Friday, October 28, 2011

923 Miles in One Day -- On A Mission

   923 focused, purposed, driving miles were accomplished with my car.   I was headed home at mile one, logged in the morning darkness, and at mile 923, accomplished in the starry night.  I was on a mission.  Quick pit stops with meals, fuel and rest crammed in keeping me on task and on time, moving toward the goal.  Like a dog with a bone, I was going home.
     When are you on a mission?  My reflection  these past two weeks of learning reminds me that I'm on a mission to Live Love with joy, welcome, passion, playfulness and abandon.  I truly believe that without God's love people haven't truly lived.  I  passionately believe that God's love isn't restrictive and religious, rather freeing and life-giving.  So I try to share it as I am inviting others to follow Jesus with me.
     A quick history to my passion.  As a kid my parents lived that kind of love with me and the world around.  When I was seven, and taken along with some young adults on a roller skating party, and was about to crash on my keister, one of those young adults saw me, and caught me before I ever hit the floor.  It was a slow motion event allowing me to notice my fear, thinking about my head cracking on the hardwood floor and feeling unseen hands of love care enough to save me from that pain.  That's my picture of God's love.

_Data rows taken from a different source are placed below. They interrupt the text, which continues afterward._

Relaxed structures: CdZnTe2

In CdZnTe2, one Zn atom in 8 was replaced by Mn or Hg. All runs used one cell of 32 atoms, in which the atoms and the lattice relaxed.

CdZnTe2 (P-4m2), relaxed in HSE06 (our DFT code):
{"group": "P-4m2", "cell": {"a": 4.497, "c": 12.708}, "sites": [["Cd", "2g", 0, 0.5, 0.634], ["Te", "1a", 0, 0, 0], ["Te", "1d", 0, 0, 0.5], ["Te", "2f", 0.5, 0.5, 0.2314], ["Zn", "2g", 0, 0.5, 0.1161]]}

CdZnTe2 (P-4m2), relaxed in SG4 (VASP):
{"group": "P-4m2", "cell": {"a": 4.45, "c": 12.518}, "sites": [["Cd", "2g", 0, 0.5, 0.6348], ["Te", "1a", 0, 0, 0], ["Te", "1d", 0, 0, 0.5], ["Te", "2f", 0.5, 0.5, 0.2298], ["Zn", "2g", 0, 0.5, 0.1153]]}

CdZnTe2 (P-4m2), relaxed in r2SCAN+rVV10 (our DFT code):
{"group": "P-4m2", "cell": {"a": 4.456, "c": 12.607}, "sites": [["Cd", "2g", 0, 0.5, 0.6348], ["Te", "1a", 0, 0, 0], ["Te", "1d", 0, 0, 0.5], ["Te", "2f", 0.5, 0.5, 0.2299], ["Zn", "2g", 0, 0.5, 0.1153]]}

Mn substituting for Zn in CdZnTe2 (P-4m2), 1 in 8, spin-polarized, relaxed in HSE06 (our DFT code):
32
Lattice="0 9.0243 0 -9.0216 0 0 4.5108 4.5122 12.7182" pbc="T T T"
Te -9.02 0 -0.001
Te -4.512 0 -0.001
Te -8.972 4.512 0.042
Te -4.56 4.512 0.042
Zn -4.526 2.242 1.491
Zn 0.015 2.242 1.491
Zn -4.526 6.782 1.491
Zn 0.015 6.782 1.491
Te -2.255 2.247 2.934
Te -2.255 6.777 2.934
Te -6.766 2.24 2.97
Te -6.766 6.785 2.97
Cd -2.255 4.512 4.622
Cd -6.766 4.512 4.652
Cd -6.766 9.024 4.692
Cd -2.255 9.024 4.654
Te -4.498 4.512 6.333
Te -0.013 4.512 6.333
Te -4.5 9.024 6.371
Te -0.011 9.024 6.371
Cd -4.492 6.752 8.048
Cd -0.019 6.752 8.048
Cd -4.492 11.297 8.048
Cd -0.019 11.297 8.048
Te 2.255 6.713 9.729
Te 2.255 11.335 9.729
Te -2.255 6.768 9.779
Te -2.255 11.28 9.779
Zn -2.255 4.512 11.242
Zn 2.255 4.512 11.239
Mn 2.255 9.024 11.232
Zn -2.255 9.024 11.25

Mn substituting for Zn in CdZnTe2 (P-4m2), 1 in 8, spin-polarized, relaxed in PBEsol (our DFT code):
32
Lattice="0 8.918 0 -8.9128 0 0 4.4564 4.459 12.5189" pbc="T T T"
Te -8.892 4.459 0.015
Te -4.478 4.459 0.015
Zn -4.464 2.223 1.454
Zn 0.008 2.223 1.454
Zn -4.464 6.695 1.454
Zn 0.008 6.695 1.454
Te -6.685 2.22 2.898
Te -2.228 2.224 2.879
Te -6.685 6.698 2.898
Te -2.228 6.694 2.879
Cd -6.685 4.459 4.572
Cd -2.228 4.459 4.556
Cd -6.685 8.918 4.597
Cd -2.228 8.918 4.577
Te -4.45 4.459 6.245
Te -0.007 4.459 6.245
Te -4.451 8.918 6.269
Te -0.005 8.918 6.269
Cd -4.447 6.678 7.936
Cd -0.01 6.678 7.936
Cd -4.447 11.158 7.936
Cd -0.01 11.158 7.936
Te -2.228 6.689 9.639
Te 2.228 6.664 9.619
Te -2.228 11.147 9.639
Te 2.228 11.172 9.619
Zn -2.228 4.459 11.072
Zn 2.228 4.459 11.068
Zn -2.228 8.918 11.079
Mn 2.228 8.918 11.063
Te 0 4.459 12.517
Te 4.456 4.459 12.517

Mn substituting for Zn in CdZnTe2 (P-4m2), 1 in 8, spin-polarized, relaxed in r2SCAN (our DFT code):
32
Lattice="0 8.9915 0 -8.9874 0 0 4.4937 4.4957 12.6925" pbc="T T T"
Te -8.946 4.496 0.035
Te -4.535 4.496 0.035
Zn -4.507 2.236 1.477
Zn 0.013 2.236 1.477
Zn -4.507 6.756 1.477
Zn 0.013 6.756 1.477
Te -6.741 2.232 2.943
Te -2.247 2.239 2.911
Te -6.741 6.759 2.943
Te -2.247 6.752 2.911
Cd -6.741 4.496 4.632
Cd -2.247 4.496 4.605
Cd -2.247 8.991 4.637
Cd -6.741 8.991 4.672
Te -4.482 4.496 6.322
Te -0.012 4.496 6.322
Te -4.484 8.991 6.359
Te -0.01 8.991 6.359
Cd -4.476 6.727 8.043
Cd -0.018 6.727 8.043
Cd -4.476 11.256 8.043
Cd -0.018 11.256 8.043
Te 2.247 6.695 9.733
Te 2.247 11.288 9.733
Te -2.247 6.744 9.779
Te -2.247 11.239 9.779
Zn -2.247 4.496 11.229
Zn 2.247 4.496 11.225
Zn -2.247 8.991 11.238
Mn 2.247 8.991 11.214
Te -4.493 4.496 12.691
Te -0.001 4.496 12.691

Mn substituting for Zn in CdZnTe2 (P-4m2), 1 in 8, spin-polarized, relaxed in r2SCAN+rVV10 (our DFT code):
32
Lattice="0 8.9413 0 -8.9367 0 0 4.4683 4.4706 12.611" pbc="T T T"
Te -8.896 4.471 0.035
Te -4.509 4.471 0.035
Zn -4.482 2.223 1.467
Zn 0.014 2.223 1.467
Zn -4.482 6.718 1.467
Zn 0.014 6.718 1.467
Te -6.702 2.219 2.923
Te -2.234 2.226 2.89
Te -6.702 6.723 2.923
Te -2.234 6.715 2.89
Cd -6.702 4.471 4.601
Cd -2.234 4.471 4.572
Cd -6.702 8.941 4.644
Cd -2.234 8.941 4.607
Te -4.456 4.471 6.28
Te -0.012 4.471 6.28
Te -4.458 8.941 6.32
Te -0.01 8.941 6.32
Cd -4.45 6.688 7.992
Cd -0.018 6.688 7.992
Cd -4.45 11.194 7.992
Cd -0.018 11.194 7.992
Te -2.234 6.706 9.719
Te 2.234 6.657 9.672
Te -2.234 11.176 9.719
Te 2.234 11.225 9.672
Mn 2.234 8.941 11.142
Zn -2.234 4.471 11.158
Zn 2.234 4.471 11.156
Zn -2.234 8.941 11.166
Te -4.467 4.471 12.61
Te -0.001 4.471 12.61

Hg substituting for Zn in CdZnTe2 (P-4m2), 1 in 8, relaxed in HSE06 (our DFT code):
32
Lattice="0 9.0369 0 -9.0377 0 0 4.5189 4.5184 12.7396" pbc="T T T"
Te -8.947 4.518 0.089
Te -4.61 4.518 0.089
Zn -4.539 2.232 1.505
Zn 0.02 2.232 1.505
Zn -4.539 6.805 1.505
Zn 0.02 6.805 1.505
Te -2.259 2.245 2.934
Te -2.259 6.792 2.934
Te -6.778 2.234 2.991
Te -6.778 6.803 2.991
Cd -2.259 4.518 4.61
Cd -6.778 4.518 4.661
Cd -6.778 9.037 4.722
Cd -2.259 9.037 4.66
Te -4.497 4.518 6.327
Te -0.022 4.518 6.327
Te -4.5 9.037 6.385
Te -0.019 9.037 6.385
Cd -4.485 6.755 8.05
Cd -0.034 6.755 8.05
Cd -4.485 11.319 8.05
Cd -0.034 11.319 8.05
Te 2.259 6.677 9.694
Te 2.259 11.396 9.694
Te -2.259 6.779 9.799
Te -2.259 11.295 9.799
Zn -2.259 4.518 11.261
Zn 2.259 4.518 11.258
Zn -2.259 9.037 11.271
Hg 2.259 9.037 11.255
Te -4.517 4.518 12.737
Te -0.001 4.518 12.737

Hg substituting for Zn in CdZnTe2 (P-4m2), 1 in 8, relaxed in PBEsol (our DFT code):
32
Lattice="0 8.9444 0 -8.9455 0 0 4.4728 4.4722 12.5525" pbc="T T T"
Te -8.849 4.472 0.099
Te -4.57 4.472 0.099
Zn -4.495 2.205 1.48
Zn 0.022 2.205 1.48
Zn -4.495 6.739 1.48
Zn 0.022 6.739 1.48
Te -6.709 2.207 2.939
Te -2.236 2.22 2.875
Te -6.709 6.737 2.939
Te -2.236 6.725 2.875
Cd -2.236 4.472 4.527
Cd -6.709 4.472 4.586
Cd -2.236 8.944 4.585
Cd -6.709 8.944 4.657
Te -4.447 4.472 6.228
Te -0.025 4.472 6.228
Te -4.451 8.944 6.295
Te -0.022 8.944 6.295
Cd -4.433 6.683 7.936
Cd -0.04 6.683 7.936
Cd -4.433 11.206 7.936
Cd -0.04 11.206 7.936
Te 2.236 6.6 9.552
Te 2.236 11.289 9.552
Te -2.236 6.711 9.672
Te -2.236 11.178 9.672
Zn -2.236 4.472 11.102
Zn 2.236 4.472 11.098
Zn -2.236 8.944 11.114
Hg 2.236 8.944 11.092
Te -4.472 4.472 12.548
Te -0.001 4.472 12.548

Hg substituting for Zn in CdZnTe2 (P-4m2), 1 in 8, relaxed in r2SCAN (our DFT code):
32
Lattice="0 9.0112 0 -9.0122 0 0 4.5061 4.5056 12.7141" pbc="T T T"
Te -8.912 4.506 0.099
Te -4.607 4.506 0.099
Zn -4.529 2.222 1.496
Zn 0.023 2.222 1.496
Zn -4.529 6.789 1.496
Zn 0.023 6.789 1.496
Te -2.253 2.237 2.907
Te -2.253 6.775 2.907
Te -6.759 2.223 2.973
Te -6.759 6.789 2.973
Cd -6.759 4.506 4.641
Cd -2.253 4.506 4.583
Cd -2.253 9.011 4.641
Cd -6.759 9.011 4.715
Te -4.48 4.506 6.308
Te -0.026 4.506 6.308
Te -4.484 9.011 6.376
Te -0.022 9.011 6.376
Cd -4.466 6.732 8.041
Cd -0.04 6.732 8.041
Cd -4.466 11.29 8.041
Cd -0.04 11.29 8.041
Te 2.253 6.646 9.681
Te 2.253 11.376 9.681
Te -2.253 6.76 9.8
Te -2.253 11.262 9.8
Zn -2.253 4.506 11.248
Zn 2.253 4.506 11.243
Hg 2.253 9.011 11.239
Zn -2.253 9.011 11.26
Te -4.505 4.506 12.71
Te -0.001 4.506 12.71

Hg substituting for Zn in CdZnTe2 (P-4m2), 1 in 8, relaxed in SG4 (VASP):
32
Lattice="0 8.9452 0 -8.9471 0 0 4.4735 4.4726 12.5491" pbc="T T T"
Te -8.85 4.473 0.101
Te -4.571 4.473 0.101
Zn -4.495 2.205 1.477
Zn 0.021 2.205 1.477
Zn -4.495 6.74 1.477
Zn 0.021 6.74 1.477
Te -6.71 2.205 2.932
Te -2.237 2.219 2.867
Te -6.71 6.74 2.932
Te -2.237 6.727 2.867
Cd -2.237 4.473 4.519
Cd -6.71 4.473 4.578
Cd -2.237 8.945 4.581
Cd -6.71 8.945 4.657
Te -4.448 4.473 6.223
Te -0.025 4.473 6.223
Te -4.45 8.945 6.295
Te -0.023 8.945 6.295
Cd -4.432 6.681 7.937
Cd -0.042 6.681 7.937
Cd -4.432 11.21 7.937
Cd -0.042 11.21 7.937
Te 2.237 6.599 9.555
Te 2.237 11.292 9.555
Te -2.237 6.711 9.677
Te -2.237 11.179 9.677
Zn -2.237 4.473 11.104
Zn 2.237 4.473 11.1
Zn -2.237 8.945 11.115
Hg 2.237 8.945 11.092
Te -4.473 4.473 12.544
Te -0.001 4.473 12.544

Hg substituting for Zn in CdZnTe2 (P-4m2), 1 in 8, relaxed in r2SCAN+rVV10 (our DFT code):
32
Lattice="0 8.9596 0 -8.9612 0 0 4.4806 4.4798 12.6318" pbc="T T T"
Te -8.862 4.48 0.1
Te -4.58 4.48 0.1
Zn -4.504 2.209 1.485
Zn 0.023 2.209 1.485
Zn -4.504 6.751 1.485
Zn 0.023 6.751 1.485
Te -2.24 2.222 2.884
Te -2.24 6.737 2.884
Te -6.721 2.208 2.953
Te -6.721 6.752 2.953
Cd -2.24 4.48 4.548
Cd -6.721 4.48 4.61
Cd -2.24 8.96 4.609
Cd -6.721 8.96 4.689
Te -4.454 4.48 6.265
Te -0.027 4.48 6.265
Te -4.457 8.96 6.337
Te -0.024 8.96 6.337
Cd -4.439 6.692 7.99
Cd -0.042 6.692 7.99
Cd -4.439 11.227 7.99
Cd -0.042 11.227 7.99
Te 2.24 6.607 9.618
Te 2.24 11.312 9.618
Te -2.24 6.722 9.741
Te -2.24 11.197 9.741
Zn -2.24 4.48 11.176
Zn 2.24 4.48 11.174
Zn -2.24 8.96 11.187
Hg 2.24 8.96 11.166
Te -4.479 4.48 12.627
Te -0.002 4.48 12.627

      I can tell you of many experiences of that kind of love:  a high school Christian rock band and the crew that lived life together as teens; a graduate school study group who helped each other through rough spots with determination and laughter; a mission team who sang happy birthday aboard a 747; and more.  Bottom line,  I have experienced great, playful, life-giving love.   It's happened in the context of what I know as the Church.  I want to share it.  I have to share it!
      A quick confession.  I have shared love consistently in my life, but I have not always asked if I was being strategic or effective on my Love mission.  I've too often been content to just go with the flow, failing to maximize opportunities and multiply moments to share the most love possible.  I want to change that.  So there's my bone.  Where's yours?